World’s largest independent oil trader Vitol reported on Monday that its full-year revenue inched 1.3 percent higher amid challenging market conditions.
The privately-owned company saw its revenues last year hit $307 billion, up from $303 billion in 2012. Crude and refined oil volumes surged 5.7 percent to 276 million tons, up from 261 million a year earlier.
“2013 was a very challenging year for many in the physical energy distribution business. Markets remained extremely competitive with new entrants increasing margin pressure on certain regional activity,” said Vitol’s CEO Ian Taylor, according to Reuters.
“While these market conditions aren’t expected to change overnight, changing supply and demand balances are generating some new opportunities,” he said.
Coal revenues grew to 51 million tons in 2013, up from 25.2 million tons a year ago.
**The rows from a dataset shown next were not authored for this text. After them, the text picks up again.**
Calculations on the (11-20) surface of CdHfO3 (space group R3c) (8.3 Å film) with DFT (PBEsol) yield an ionisation energy of 6.32 eV.
Calculations on S on the P site (S_P) (next to 6 Nb) in TaNb5As3P3 (space group No. 5) (1 in 9) with DFT (PBEsol) yield a substitution energy of -0.29 eV.
With DFT (PBE), we obtain for the neutral B interstitial (B_i) in Re2N (space group No. 194) (24-atom cell, N-rich) (remark: doubtful: it includes the strain energy of another functional's geometry) a defect formation enthalpy ΔH_f of 2.28 eV.
Calculations on a two-dimensional crystal of Zr3Se2S4 with MS2 yield a conduction band minimum below the vacuum level of 5.18 eV.
Calculations on a (1 0 0)-oriented surface of TiNbGe2Si2 (space group No. 5) (4.3 Å film) with DFT (PBEsol) yield a γ_surf of 1.68 J/m2.
With DFT (PBE), we obtain for a (10-11)-oriented surface of hexagonal close-packed Y (10.9 Å film) a density of states within about 0.2 eV of the Fermi energy of 2.133 states/eV per atom.
Calculations on SnPtS4 (space group No. 12) with r2SCAN+D3(BJ) yield a heat of formation of -0.55 eV atom⁻¹.
With DFT (PBE), we obtain for a (1 0 0)-oriented surface of BaLi2GeS4 (space group No. 121) (16.7 Å film) an ionisation energy of 6.12 eV.
Calculations on a film, in (111) orientation, of Mg2Si (about 15 Å thick, with Be for the outermost Mg) with DFT (PBEsol) yield a theoretical electronic band gap of 0.22 eV.
With r2SCAN+rVV10, we obtain for the (100) surface of PtNiAl2 (space group P21) (14.2 Å film) (remark: doubtful: it includes the strain energy of another functional's geometry) a γ_surf of 1.96 J/m2.
Calculations on a (0 1 0)-oriented surface of InVO4-V (5.7 Å film) with DFT (PBE) yield a conduction band minimum below the vacuum level of 5.92 eV.
With DFT (PBE), we obtain for TaNbB4 (space group Immm) a density of states within about 0.4 eV of the Fermi energy of 0.329 states/eV per atom, a directionally averaged bare plasma frequency of 8.130 eV, a (ρλ)_avg over directions of 6.535 10⁻¹⁶ Ω m² and an energy of mixing ΔE_mix (reference states: TaB2 and NbB2, both in space group P6/mmm) of -5.252 meV/atom.
With rSCAN, we obtain for Ge2SiN4 (space group Imma) a theoretical max. energy gap near E_F of 2.890 eV and a theoretical E_LUMO − E_HOMO of 2.890 eV.
Calculations on a neutral vacancy on the Al sublattice (V_Al) (site 2 of 3) in In3Al3P5As (space group No. 156) (36-atom cell) with DFT (PBEsol) yield an average outward movement of the atoms coordinating the defect site of -0.053 Å and a largest displacement of a host atom of 0.497 Å.
With DFT-LDA, we obtain for Pt6SiGe2 (space group P-6) (remark: doubtful: it includes the strain energy of another functional's geometry) a heat of formation of -0.42 eV atom⁻¹.
With DFT (PBEsol), we obtain for a (11-20)-oriented surface of ordered Ge0.75Sn0.25 (space group No. 156) (4.2 Å film, hydrogen-capped) a γ (relative to bulk and molecular H2) of 0.322 J/m2.
Calculations on TaWCN (space group Cm) with DFT (PBE) yield a density of states within about 0.4 eV of the Fermi energy of 0.105 states/eV per atom.
With PBE+D3(BJ), we obtain for As2Te3 (space group No. 12) (remark: doubtful: the gap is so narrow that the bands may be crossed or inverted) a theoretical electronic band gap of 0.13 eV. Experiment gives it a band gap of 1.0 eV (monoclinic, 0 K).
With PBE+D3, we obtain for a (11-20)-oriented surface of InAlPAs (space group No. 156) (4.1 Å film) a conduction band minimum below the vacuum level of 3.77 eV.
Calculations on a two-dimensional crystal of 2H-WS2 (space group No. 194) (3 layers) with rev-vdW-DF2 yield a mean nearest-neighbour distance of 2.416 Å, a z_max − z_min of the atomic positions of 15.58 Å and an average interlayer distance d of 6.214 Å.
Calculations on a two-dimensional crystal of TiS3 (space group No. 11) (1 layer) with PBE+D3(BJ) yield a heat of formation of -1.08 eV atom⁻¹.
Calculations on a (0 0 1)-oriented surface of orthorhombic TiNiSi (3.5 Å film) with DFT (PBEsol) yield an electron work function of 3.93 eV.
With PBE0@PBE, we obtain for neutral interstitial S (S_i) in MoSSe (space group No. 187) (24-atom cell) a theoretical max. energy gap near E_F of 1.598 eV and a theoretical E_LUMO − E_HOMO of 1.598 eV. In the lab, MoSSe (P3m1) shows an optical gap of 1.78 eV (film, 1 layer, 0 K, photoluminescence of the neutral exciton).
Calculations on a (0 0 1)-oriented surface of IrPt4 (space group No. 87) (7.9 Å film) with SevenNet-0 (machine-learned potential) yield a γ_surf of 1.96 J/m2.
| Compound | Space group | Case | Method | Remark | Result |
|---|---|---|---|---|---|
| AlW5Ta6 | C2/m | Zr(W) defect (site 3 of 3), 1 in 10 | PBEsol | - | density of states within about 0.4 eV of the Fermi level 0.730 states/eV per atom |
| La2Pd3ZnGe4 | C222 | - | r2SCAN | - | density of states within about 0.4 eV of the Fermi level 0.390 states/eV per atom |
| Al6Cu3Ag | P3m1 | Zn(Cu) defect (site 1 of 3), 1 in 12 | vdW-DF-C09 | - | density of states within about 0.4 eV of the Fermi level 0.296 states/eV per atom |
| TlAuSb | Pna21 | - | optB88-vdW | - | density of states within about 0.4 eV of the Fermi level 0.315 states/eV per atom |
| ScCo4Al8 | I4/mmm | neutral Co-on-Al antisite (next to 6 Al and 4 Co), 26-atom cell | HSE06 | - | density of states within about 0.4 eV of the Fermi level 0.407 states/eV per atom |
| Ti2Nb3TaC6 | C2/m | - | HLE17 | - | density of states within about 0.4 eV of the Fermi level 0.370 states/eV per atom |
| La2BaSe3 | P-3m1 | neutral Ba(La) defect, 24-atom cell | PBEsol | - | density of states within about 0.4 eV of the Fermi level 0.415 states/eV per atom |
| SrYZn2Ga2 | C2/m | Ta substituting for Sr, 1 in 4 | WC | - | density of states within about 0.4 eV of the Fermi level 0.370 states/eV per atom |
| Ti5NbSi6 | Immm | neutral N(i) defect, 24-atom cell | HSE06 | - | density of states within about 0.4 eV of the Fermi level 0.373 states/eV per atom |
| AlAu5Mg | P4/mmm | Ag(Au) defect (12-fold site), 1 in 20 | HSE06 | - | density of states within about 0.4 eV of the Fermi level 0.248 states/eV per atom |
| Al5Ni3Pt2 | P4/mmm | neutral V(Ni) defect (8-fold site), 40-atom cell | r²SCAN+rVV10 | - | density of states within about 0.4 eV of the Fermi level 0.385 states/eV per atom |
| ZnLa2O2 | I4/mmm | C(O) defect, 1 in 10 | HSE06 | - | density of states within about 0.4 eV of the Fermi level 0.248 states/eV per atom |
| Ag3Pt2Sc3 | P-62m | - | PBEsol | - | density of states within about 0.4 eV of the Fermi level 0.584 states/eV per atom; shear modulus (Hill average) 40.29 GPa; Young's modulus (Hill average) 107.8 GPa; elastic constant C11 176.9 GPa; elastic constant C12 91.77 GPa; elastic constant C13 90.45 GPa |
| Cu5NiPt2 | Pmmm | neutral V(Cu) defect (site 3 of 4), 32-atom cell | HSE06 | - | density of states within about 0.4 eV of the Fermi level 0.371 states/eV per atom |
| SnSi3C2Ge2 | Fmm2 | neutral Si(i) defect, 32-atom cell | EV93 | doubtful: the cells may differ in a second way, such as a distortion that only some of them made, so their differences needn't come from the stated change | density of states within about 0.4 eV of the Fermi level 0.194 states/eV per atom |
| Au4SrAs2 | P42/mnm | neutral V(As) defect, 28-atom cell | PBEsol | - | density of states within about 0.4 eV of the Fermi level 0.342 states/eV per atom |
| AgRh2Se4 | I41/amd | neutral Rh(Ag) defect, 28-atom cell | r2SCAN | - | density of states within about 0.4 eV of the Fermi level 0.479 states/eV per atom |
| In4Co2Sc3 | P-6 | neutral Co(Sc) defect, 27-atom cell | LDA | - | density of states within about 0.4 eV of the Fermi level 0.749 states/eV per atom; spin polarisation near the Fermi level -15.92 %; net spin moment of the cell 3.561 μB; largest spin moment on one atom 1.579 μB |
| 6R-TaS2 | - | Nb(Ta) defect (site 2 of 2), 25% Nb | r²SCAN+D3(BJ) | - | density of states within about 0.4 eV of the Fermi level 0.519 states/eV per atom |
| Ga4RhLaSi2 | P4/mmm | - | HSE06 | - | density of states within about 0.4 eV of the Fermi level 0.283 states/eV per atom; shear modulus (Hill average) 39.50 GPa; Young's modulus (Hill average) 104.8 GPa; elastic constant C11 148.8 GPa; elastic constant C12 70.55 GPa; elastic constant C13 79.55 GPa |
| SnPd4Sr2Sb3 | P-4m2 | neutral V(Pd) defect (site 1 of 3), 30-atom cell | PBEsol | - | density of states within about 0.4 eV of the Fermi level 0.498 states/eV per atom |
| ordered In3Se3.75S0.25 | R3m | - | BEEF-vdW | - | density of states within about 0.4 eV of the Fermi level 0.182 states/eV per atom |
| NiCo6Ir | P-6m2 | neutral V(Co) defect (site 2 of 2), 24-atom cell | optB88-vdW | - | density of states within about 0.4 eV of the Fermi level 1.233 states/eV per atom; spin polarisation near the Fermi level -30.51 %; net spin moment of the cell 30.37 μB; largest spin moment on one atom 1.622 μB |
| Rh5Sc6Ge | Immm | - | BEEF-vdW | - | density of states within about 0.4 eV of the Fermi level 0.524 states/eV per atom |
| WV2 | Fd-3m | Fe(W) defect, 12.5% Fe | HSE06 | - | density of states within about 0.4 eV of the Fermi level 0.359 states/eV per atom; spin polarisation near the Fermi level 17.84 %; net spin moment of the cell 5.402 μB; largest spin moment on one atom 3.636 μB |
| Ta6NbN7 | Pm | Hf substituting for Ta (site 2 of 3), 1 in 12 | r²SCAN+rVV10+SOC | - | density of states within about 0.4 eV of the Fermi level 0.234 states/eV per atom |
| SnSb11 | P3m1 | - | mBEEF | - | density of states within about 0.4 eV of the Fermi level 0.260 states/eV per atom |
| Al3Ni2 | I4/mmm | - | MS2 | - | density of states within about 0.4 eV of the Fermi level 0.267 states/eV per atom |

However, sales of power and natural gas plummeted.
The Swiss-based firm doesn’t announce profit results. However, the energy trading business is widely reputed for its tiny profit margins.
Last February, the company, in what is its largest acquisition so far, announced that it will acquire Royal Dutch Shell’s refinery and downstream business in Australia in a deal valued at around $2.6 billion.
Vitol, which has refining interests in Antwerp and United Arab Emirates, entered into a joint venture deal with Carlyle Group last December to hold refining and downstream assets in Germany and Switzerland. The new entity will be called Varo Energy.
Vitol also disclosed earlier this month that it is holding discussions to lend Russian energy giant Rosneft an additional $2 billion to finance its expansion plans.
The company also expressed optimism that the withdrawal of certain investment banks from the commodity trading will create more opportunities for it.